Today is the 21st day of the Omer -- in the kabbalistic system, the day of Malchut she'b'Tiferet. Malchut means sovereignty, nobility; it evokes the presence of Shekhinah, the immanent divine Presence dwelling within creation. Tiferet means harmony, balance, compassion. In his Omer guide, Rabbi Rami Shapiro describes today's quality as "the capacity to help others without demeaning them." The ability to respond with harmony and compassion from a place of gentle presence and connection with God.
Tonight at sundown we'll enter into the fourth week of the Omer. This is the middle week of the seven: three weeks before, three weeks after. This week is the hinge between the first half and the second half.
In the kabbalistic system, this is the week of Netzach, endurance. (Here's the post I wrote about this week a few years ago: Seeking endurance.) About this quality, Rabbi Min Kantrowitz writes:
Netzach is like spiritual fuel... Helping us get through difficult times with grace, Netzach is available during the bumpy events of ordinary times and the dramatic and unavoidable traumas of life.
Also in that kabbalistic system, the first day of each week of the Omer is the week of Chesed, lovingkindness -- so the day which will begin tonight at sundown will be the day of Chesed she'b'Netzach, Lovingkindness Within Endurance. Rabbi Min writes:
Chesed she'b'Netzach is the fuel that keeps a parent awake for hours in the middle of the night soothing a colicky infant, sustains the exhausted caregiver helping his dying lover, and supports the underpaid teacher of distracted and energetic adolescents.

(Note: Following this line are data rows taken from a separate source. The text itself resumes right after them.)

The numbers that follow are not calculations or measurements: all are machine-learned estimates of what the specified method would give. Some random noise has been added.

Estimated best-site segregation energy (interface minus semiconductor interior) for one Ga atom in place of a host Si atom where Sn meets Si(110) (remark: an idealized interface) (ML-r2SCAN): -1.18 eV.
Going by ML-r2SCAN, the segregation energy per dopant atom for Sb at a site normally held by Si in the interfacial region of LuSi/SiGe(001) (remark: an idealized interface) should be 0.20 eV.
System: Se on the Si sublattice at the interface of Re (hcp) on Si(110) (remark: an idealized interface); functional: ML-r2SCAN; segregation energy (energy change on moving the dopant from inside the semiconductor to its most stable interface site): -1.8 eV.
ML-r2SCAN | Se occupying one Si site at the interface of Si(001) with an overlayer of Li (bcc) (remark: an idealized interface) | segregation energy (energy change on moving the dopant from inside the semiconductor to its most stable interface site) | -4.7 eV
The ML-r2SCAN data give the bulk-to-interface transfer energy (dopant energy at the best interface site minus that in the semiconductor) for a single C interstitial at the plane of contact between Ni3Ge and Si(110) (remark: an idealized interface) as about -2.4 eV.
With exchange and correlation described by ML-r2SCAN, the bulk-to-interface transfer energy (dopant energy at the best interface site minus that in the semiconductor) for substitutional N at the interface of Si(001) with an overlayer of amorphous Tb2O3 (remark: an idealized interface; a learned potential made the glass) is -3.3 eV.
If ML-r2SCAN is used for the Ti/Ge(110) interface with substitutional B (remark: an idealized interface), the resulting interfacial segregation energy is -0.4 eV.
ML-r2SCAN puts the segregation energy (best interface site versus semiconductor bulk, negative values favour pile-up) for the Al_i defect at the interface of TiAl2 (relaxed from COD 1528043) on Si(110) (remark: an idealized interface) at -2.23 eV.
For a system consisting of In on the Ge sublattice at the CaGe/Ge(001) interface (remark: an idealized interface), the ML-r2SCAN interfacial segregation energy (energy at the preferred interface site, taking the semiconductor interior as zero) is -0.6 eV.
Going by ML-r2SCAN, the bulk-to-interface segregation energy for an interstitial B atom at the junction of Ti3Ir and Si(110) (remark: an idealized interface) should be -4.2 eV.

Machine-learning estimates, not calculations

ML-predicted r2SCAN+rVV10 gives a pyrochlore Bi<sub>2</sub>Ir<sub>2</sub>O<sub>7</sub> (111)/A15 Nb<sub>3</sub>Au (111) junction an ideal work of separation of 4.5 J/m2.
ML-predicted r2SCAN+rVV10 predicts that a marcasite-type NiSb<sub>2</sub> (101)/CsCl-type NdCd (111) junction has an ideal work of separation of 2.21 J/m2.
ML-predicted r2SCAN+rVV10 predicts that a rhombohedral InGaZnO<sub>4</sub> (11-20)/orthorhombic GeS (100) junction has an ideal work of separation of 0.72 J/m2.
ML-predicted r2SCAN+rVV10 gives Rh (111)/SiC (11−20) (4H structure) (remark: this method failed its lab check) an ideal work of separation of 3.84 J/m2.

Surrogate-model predictions

## 4H-SiC, nearest-neighbor pair of a Ti atom occupying a Si site and a Ti_Si substitution
ML-HSE06 results
remark: shallow levels aren't counted
transition level for 0/-1 relative to the VBM: 2.85 eV

## monoclinic HfO2, Cu interstitial next to interstitial F
estimated HSE06 results
remark: shallow levels aren't counted
energy of the +2/+1 transition above the valence band top: 0.99 eV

Perhaps these descriptions will resonate with some of you, as they resonate with me.
Any substantive journey of transformation -- be it counting the Omer, preparing for the Days of Awe, studying for years toward rabbinic ordination, or parenthood -- requires endurance. There comes a time when one has traveled such a distance that the old shores of one's former life have receded in the distance, but the new shores of who one is becoming are not yet visible on the far side of the sea.
The 22nd day of the Omer, which begins tonight, invites us to cultivate lovingkindness as we seek to draw on our own endurance. This is not about gritting our teeth and getting through it. This is a process of responding to whatever arises, as we seek to continue doing the work, with kindness and with love.
How can you be kind to yourself as you try to sustain the big work of your life? How can you hold yourself with love even as you struggle to keep putting one foot in front of the other, despite obstacles and difficulties which inevitably arise? Can you respond even to those difficulties from a place of unending love?